Singapore’s theme park of the damned
Thieves were being frozen into ice blocks, drug traffickers grilled on rotisseries, kidnappers impaled on trees of knives, porn possessors sawed in half and classroom cheats meticulously disemboweled.
[...] there was one piece of the action that I wasn’t able to make out through the cluster of young families with small children who had stopped for a good, long look.
Picture “It’s a Small World” with set design by Hieronymus Bosch, and you start to get an idea of the “10 Courts of Hell,” a detailed tour of the sinner’s afterlife, and the centerpiece of Singapore’s Haw Par Villa.

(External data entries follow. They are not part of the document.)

DFT results

PET-MAD-S 1.6 (machine-learned potential) predicts that Sc$_4$ZrS (#15) (P = 0.5 GPa) has an atomic volume of 23.1 A^3/atom.
hybrid DFT (HSE06) predicts that TiMo3 (Fm-3m) (at 5 GPa) has an atomic volume of 15.0 A^3/atom.
PBEsol+DMFT predicts that Zr$_4$FePdP$_2$ (#6) has a maximum long-time d-shell magnetic moment in the paramagnetic phase of 0.368 μB, a largest instantaneous d-shell magnetic moment of 1.797 μB and a quasiparticle mass renormalisation of 1.124.
PBEsol+DMFT gives WTiSe$_4$ (#65) a maximum long-time d-shell magnetic moment in the paramagnetic phase of 0.148 μB, a largest instantaneous d-shell magnetic moment of 1.548 μB and a quasiparticle mass renormalisation of 1.056.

First-principles data

* ilmenite FeTiO3: revPBE+D3 calculated band gap 0.00 eV
* Tl4PbTe3 (space group I4/mcm), structure from r2SCAN with the rVV10 vdW correction: HSE06 calculated band gap 0.37 eV; vs expt.: band gap 0.19 eV (tetragonal, single crystal, ellipsometry / UV-vis diffuse reflectance)
* hexagonal CdS, structure from r2SCAN with the rVV10 vdW correction: r2SCAN0 calculated band gap 3.15 eV; vs expt.: band gap 2.44 eV (hexagonal (wurtzite), powder, UV-Vis diffuse reflectance)
* K4Nb2S11 (space group Pca2_1), structure from r2SCAN with the rVV10 vdW correction: CAM-B3LYP calculated band gap 5.12 eV
* chalcopyrite CuAlSe2 (space group I-42d): PBE0 calculated band gap 2.93 eV; vs expt.: band gap 2.67 eV (direct)
* rock-salt CsF, structure from r2SCAN relaxation: HLE17 calculated band gap 7.48 eV; vs expt.: band gap 9.8 eV (rock salt, mostly low-temperature values)
* GdScO3 (space group Pnma): r²SCAN calculated band gap 4.56 eV
* NaCl-type SrSe, structure from r2SCAN with the rVV10 vdW correction: HSE06 calculated band gap 3.06 eV; vs expt.: band gap 3.81 eV (NaCl structure, 2 K, indirect, X-Gamma)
Ir7In (Fm-3m) was studied in SevenNet-0 (machine-learned potential) (remark: without LO-TO splitting), where its highest Γ-point phonon frequency equals 181 1/cm.
Ir1 La1 Pd1 (Imma) ((001) biaxial strain, ε = +1.5%) was studied in hybrid DFT (HSE06), where its density of electronic states g(E) within roughly 0.2 eV on either side of the Fermi level equals 0.462 states/eV per atom, its E(ε) − E(0) equals 3.348 meV/atom and its mean in-plane stress (negative in compression) equals 1.799 GPa.
Within hybrid DFT (HSE06), As5 Ga2 In3 (C2) (using the In3Ga2P5 cell parameters) is found to have a calculated direct band gap of 1.440 eV.
Al3 O2 Y6 (I4/mmm) (using the Y6In3O2 cell parameters) was studied in SevenNet-l3i5 (machine-learned potential), where its elastic modulus C44 equals 8.73 GPa, its νH equals 0.360, its polycrystalline longitudinal sound velocity equals 4.467 km/s, its S-wave velocity of the polycrystalline material equals 2.090 km/s and its elastic-constant Debye temperature TD equals 238.5 K.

DFT results

crystal, space group, system, functional, length of the most stretched Ga–N bond at 35% shear strain [Å]
gallium mononitride, No. 186, "wurtzite, (10-11)[-12-10] shear, all other stress components relaxed", DFT (r2SCAN), 2.092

[...] what emerged was a special place in hell for the unfilial.
Normally, I phoned home from wherever I turned up on the planet, but between the almost unnavigable time difference and overflowing itinerary on this trip, I resorted to quickie e-mails instead.
[...] one woman I chatted up told me that her brother — having just acquired his own mac daddy massage chair — decided to buy a burnable version for their mom, who surely would appreciate being as pampered in the afterlife as he was on Earth.
With that, I was officially guilt-stricken, and filial piety was all I could see, whether in the local papers, where pundits explored the economy’s impact on filial duties; on TV, where politicians condemned “the outsourcing of filial piety” to retirement homes; or in temples, where ancestral tablets filled entire pagodas.